### YOUR TASK
The lines needed are those below that contain the word "found"; copy each one.

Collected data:

Calculated properties

When tetragonal thallium indium telluride [I4/mcm] is calculated with PBE, the bulk modulus is 20 GPa. In the lab, TlInTe2 (I4/mcm) shows a bulk modulus of 19.4 GPa (tetragonal TlSe-type (B37), powder, high-pressure synchrotron XRD).
When Ta4N4Se3S [I4mm] is calculated with PBEsol, the bulk modulus is 204 GPa.
When MgCa3Cl8 [C2/m] is calculated with PBE+D3(BJ), the bulk modulus is 18 GPa.
We ran PET-OMat-S+D3(BJ) (machine-learned potential) on ZnPbTe2 [P63mc] and found that its bulk modulus is 24 GPa.
When LiNa3H4 [Pm-3m] is calculated with PBE, the bulk modulus is 26 GPa.
When BiSb3Se4Te2 [Pm] is calculated with PET-OMAD-S+D3(BJ) (machine-learned potential), the bulk modulus is 48 GPa.
When TaCo2Al [P4/mmm] is calculated with PET-OMat-S (machine-learned potential), the bulk modulus is 191 GPa.
We ran MACE-MPA-0 (machine-learned potential) on Mo10TiTa [I4/mmm] and found that its bulk modulus is 285 GPa.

First-principles data

According to r2SCAN meta-GGA, YPt3Si (yttrium platinum silicide) (I4mm, tetragonal) has a density of electronic states at εF of 0.44 per eV per atom.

### EXERCISE SOLUTION
We ran PET-OMat-S+D3(BJ) (machine-learned potential) on ZnPbTe2 [P63mc] and found that its bulk modulus is 24 GPa.
We ran MACE-MPA-0 (machine-learned potential) on Mo10TiTa [I4/mmm] and found that its bulk modulus is 285 GPa.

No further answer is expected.